Learning in the wilderness
Geoffery Fisher, an experienced educationist, at present teaching at the Kodai International School, shares his ideas and ideals with Education Plus.
Geoffrey Fisher has been educating children across five continents with the substantial genealogy of two generations of headmasters behind him. So, naturally, he was looking for a place that would make sense of his career and background.
Tamil Nadu's Kodaikanal International School (KIS), sandwiched between North American, international culture and the small town Kodi culture, is what he opted for.
Ruddy-cheeked and cheery, he'd look more at home on a calendar advertising Australia's excellent Outback. But already, with the practised eye of a cosmopolitan, Mr. Fisher has sized up the potential of KIS and is planning to create Kodaikkanal's first private museum, tracking the history of the southern hill station through its extensive private document collection.
KIS follows the International Baccalaureate programme, which is not content driven, but rather calls on the student's application skills, says Mr. Fisher. The school was established as an American boarding school for missionary children in India, and is now truly international, with half of the population consisting of about 40 different nationalities.
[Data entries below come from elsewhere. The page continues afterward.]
Compound & Space group & System & Theory & Remark & Cell volume per atom [Å³ per atom] & observed \\
\hline
Pb$_2$ZrTiO$_6$ (PZT 50/50) & P4/mmm & at 2.5 GPa & MACE-MPA-0 (machine-learned potential) & - & 13.6 & - \\
Ti$_3$Ta$_3$Al$_2$C$_4$ & P$\bar{3}$m1 & +1.6% biaxial strain in the (11-20) plane & DFT-PBE & - & 13.4 & - \\
In$_3$AlGaAs$_5$ & Cm & -1% uniaxial strain along [010] & PET-MAD-S 1.6 (machine-learned potential) & - & 25.9 & - \\
Na$_2$MnFeF$_6$ & C2/m & - & CHGNet 0.3.0 (machine-learned potential) & not the ground state & 12.7 & - \\
LuVS4 & I41/amd & -1% uniaxial strain along [110] & DFT-r2SCAN & - & 23.1 & - \\
NaLaAg$_{10}$ & P6/mmm & - & PET-OMat-S (machine-learned potential) & - & 21.5 & - \\
La$_2$GaAlO$_6$ & P4/mmm & - & MACE-MPA-0 (machine-learned potential) & - & 11.5 & - \\
α-MnS & Fm-3m & - & DFT (LDA) & not the ground state; doubtful & 13.7 & volume = 17.82 Å³/atom (diffraction) \\
IrMoO$_5$ & Amm2 & - & MACE-MPA-0 (machine-learned potential) & - & 13.6 & - \\
Cd2ZnSeTe2 & P3m1 & -0.8% biaxial strain in the (10-10) plane & DFT-PBEsol & - & 29.8 & - \\
ordered Ga$_{0.5}$Al$_{0.5}$N & Cm & Cm order with 50% unlike pairs & PET-OMAD-S+D3(BJ) (machine-learned potential) & - & 10.7 & - \\
Cu & Fm-3m & - & DFT-PBEsol & - & 11.3 & volume = 11.81 Å³/atom (diffraction) \\
B20 iron monosilicide & - & - & DFT (LDA) & - & 10.5 & - \\
ordered PtGe$_{0.25}$Si$_{0.75}$ & Pm & -1% uniaxial strain along [100] & DFT-PBEsol & - & 15.2 & - \\
Sn$_4$Ge$_3$Si$_5$ & Cm & +2% biaxial strain in the (010) plane & PET-OMAD-S (machine-learned potential) & - & 28.1 & - \\
FeOsBi$_2$I$_2$ & P2/m & - & SevenNet-0 (machine-learned potential) & - & 26.6 & - \\
TaNb$_3$AsP$_3$ & Cm & - & DFT-PBEsol & - & 15.9 & - \\
Pd4GeSi3 & Pm & - & DFT-PBE & - & 15.4 & - \\
Sc$_2$Ni$_2$Al & P4/mbm & - & DFT-PBE & - & 16.2 & - \\
antiperovskite Cr$_3$GaN & Pm$\bar{3}$m & - & DFT-PBE & - & 11.2 & - \\
YScO3 & P63/mmc & - & DFT-PBE & - & 13.7 & - \\
In$_2$GaAlO$_6$ & P$\bar{6}$m2 & -3% biaxial strain in the (0001) plane & DFT (LDA) & - & 10.7 & - \\
VTi$_3$Si$_2$Ge$_2$ & Pm & +1.2% biaxial strain in the (010) plane & DFT-r2SCAN & - & 15.1 & - \\
Ni$_2$AgSn & Fm$\bar{3}$m & - & DFT-PBEsol & - & 14.1 & - \\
Calculated properties

VMnAl2 (space group F-43m) (-3% uniaxial strain along [110], other dimensions held) was studied in HLE17 (remark: doubtful: the gap is so narrow that the bands may be crossed or inverted), where its calculated band gap E_g equals 0.0 eV.
Within r2SCAN, Ti6O (space group P-31m) (ε_biax = +2% in the (11-20) plane, all other strains zero) is found to have a near-Fermi-level density of states (DOS, window half-width ≈ 0.2 eV) of 0.754 states/eV per atom, a strain energy of 12.24 meV atom⁻¹ and an average in-plane normal stress (+ tensile, − compressive) of 6.052 GPa.
Ru3Zn (space group I4/mmm) was studied in HSE06, where its calculated band gap E_g equals 0.0 eV.
Cu2CdVS2Se2 (space group Fmm2) was studied in r2SCAN, where its lowest Γ-point phonon frequency excluding acoustic modes (imaginary reported as negative) equals 56.82 cm^-1.
Within PBEsol, GaBNP (space group P3m1) is found to have an atomic volume of 12 A^3/atom.
Ru3As7P5 (space group P1) (+1% axial strain in the [010] direction) was studied in PBEsol (remark: doubtful), where its average electronic part of the relative permittivity equals 20.89 and its zero-frequency electronic refractive index (directional average) equals 4.571.
Rb2HfBr4I2 (space group C2/m) (-2.4% axial strain in the [010] direction) was studied in PBEsol, where its strain energy equals 1.197 meV atom⁻¹ and its uniaxial stress (tension positive) equals -0.463 GPa.
AuBiOSe (space group P4/nmm) was studied in rVV10 (remark: without LO-TO splitting), where its highest optical phonon frequency at Γ equals 385 cm^-1.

Task: estimate the LAK on r2SCAN geometries result for an O atom (bonded to 2 In and 1 Ga; 3.03 Å from the defect) at interstitial H (charge -1; as H on metal; nearest metals In at 1.7 Å, Ga at 2.4 Å, In at 2.6 Å, In at 3.1 Å and In at 3.2 Å) in amorphous InGaZnO4 (remark: such values missed their lab check; a learned potential made the glass; usually not the lowest form at this charge).
Answer: ¹⁷O quadrupole coupling constant (C_Q) 3.02 MHz

Q: What does DFT (PBEsol) give for hexagonal SnNb3S6 (space group P63/mcm, #193) (r2SCAN structure)?
A: The Sharvin conductance per unit area through the (0001) plane is 0.0525 ×10¹⁵ S/m², the Sharvin conductance per unit area through the (10-10) plane is 0.252 ×10¹⁵ S/m², the Sharvin conductance per unit area through the (11-20) plane is 0.253 ×10¹⁵ S/m² and the Sharvin conductance per unit area through the (10-11) plane is 0.239 ×10¹⁵ S/m².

DFT results

## InGaZnO4 (amorphous, quench rate = 3 K/ps), O atom (bonded to 1 In, 1 Ga and 2 Zn; 3.50 Å from the defect) at interstitial H (charge +1; as a hydroxyl; nearest metals Zn at 2.4 Å, Zn at 2.5 Å, In at 2.6 Å, In at 2.8 Å and Ga at 3.3 Å)
HSE06 on r2SCAN geometries results
remark: such values missed their lab check; a learned potential made the glass
oxygen-17 quadrupolar coupling C_Q: 2.76 MHz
Calculated properties

HfNiGe in F-43m
functional: GW (G0W0 from PBEsol)
theoretical band gap: 1.10 eV

cubic Na3SbSe4
functional: DFT-PBEsol
lowest optical phonon at the zone centre (negative if imaginary): 59.80 cm⁻¹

crystal  symmetry  case  functional  remark  result  measured
Cu2NiSe3  P-6m2  at 6 GPa  GGA-PBEsol  doubtful  DOS within ~0.4 eV of E_F 0.644 states/eV per atom  -
TiCu  P4/nmm  -1.5% biaxial strain in the (001) plane  PET-MAD-S 1.6 (machine-learned potential)  -  lowest optical phonon frequency at Γ (imaginary shown as negative) 182.3 cm⁻¹  -
HgZn2SeTe2  Imm2  -  HSE06@PBE  -  computed lowest direct bandgap 1.069 eV  -
B2 RuAl  -  +1.2% biaxial strain in the (001) plane  r²SCAN  -  computed band gap 0.00 eV  unstrained RuAl (Pm-3m): band gap 0 eV (metallic, no gap)
InGa3TeSe3  P3m1  -  LDA  doubtful: it includes the strain energy of another functional's geometry  enthalpy of formation -0.41 eV/atom  -
RhAl3  Pm-3m  -  GGA-PBE  -  volume per atom 14.5 Å^3/atom  -
Fe2P-type BaCl2  -  -  GGA-PBE  -  computed lowest direct bandgap 4.567 eV  -
SiO2  P6322  at 6 GPa  PBEsol+D3(BJ)  -  volume per atom 13.4 Å^3/atom  SiO2 (P3221) at ambient pressure: volume 12.55 Å³/atom (diffraction)
beta-Ga2O3  -  +0.75% biaxial strain in the (010) plane  GFN1-xTB (tight binding)  -  energy difference ΔE with respect to the unstrained lattice 0.953 meV per atom; ⟨σ_∥⟩ (tension positive) 1.790 GPa  -
Al2SeS  -  two-dimensional structure  LDA  doubtful  conduction-band effective mass 0.53 m_e  -
YLuSi2O7  C2  -  HSE03  -  computed lowest direct bandgap 6.306 eV  -
KZnVF6  Imma  -  PBE+U  -  highest spin moment of any atom 1.900 Bohr magnetons  -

The teachers themselves come from 27 different countries.
Due to this international nature of the school, perhaps, and also due to the board of education they follow, KIS follows a completely different method of teaching from the average Indian school. "I'm not saying the Indian way of teaching is wrong," adds Mr. Fisher diplomatically. "The Indian system of education teaches to one sort students with a phenomenal memory and reproducing power." As for KIS "It's more about problem-solving than retention," he says.
With his experiences as an educationist in Australia, the U.K., Cairo and Argentina, Mr. Fisher has enough perspective to know what each type of education needs.
He says the Indian boards structures are still based on the British board structures, a reminder of their colonial roots. "I'm not an advocate of the British sense of constantly examining kids," he says. For instance, he sees no point in assessing children with public examinations in class X, as the point is to see that they all get transfers up to class XII and then get tested for college.
He says India is not alone though, as most curriculum throughout the world stress on retention, with very little attention to acquiring skills for the workplace. To prove this point, he asks you how much of the Maths and Science you learnt in school applies to your everyday life. He believes that all subjects should be inter-related and made relevant and says, "for education to be truly effective, students must take their classroom learning and apply it."
According to Mr. Fisher, "Eco Education" bridges the gap between theoretical and applied curriculum. Eco education to him is learning about your environment while sitting in the midst of it, taking your classes outside. "The world is playing with global warming. This is a huge environmental burden on the future," he says. The KIS campus is in wilderness and high in the hills (92 acres surrounded by forestry reserve and national parks), so it is easy to incorporate it in the curriculum. ``We have a one-semester course for year 9 built around developing environmental awareness. The science fieldwork is done in the environment."
Mr. Fisher is also in the process of creating a residential environmental research facility on the KIS wilderness campus.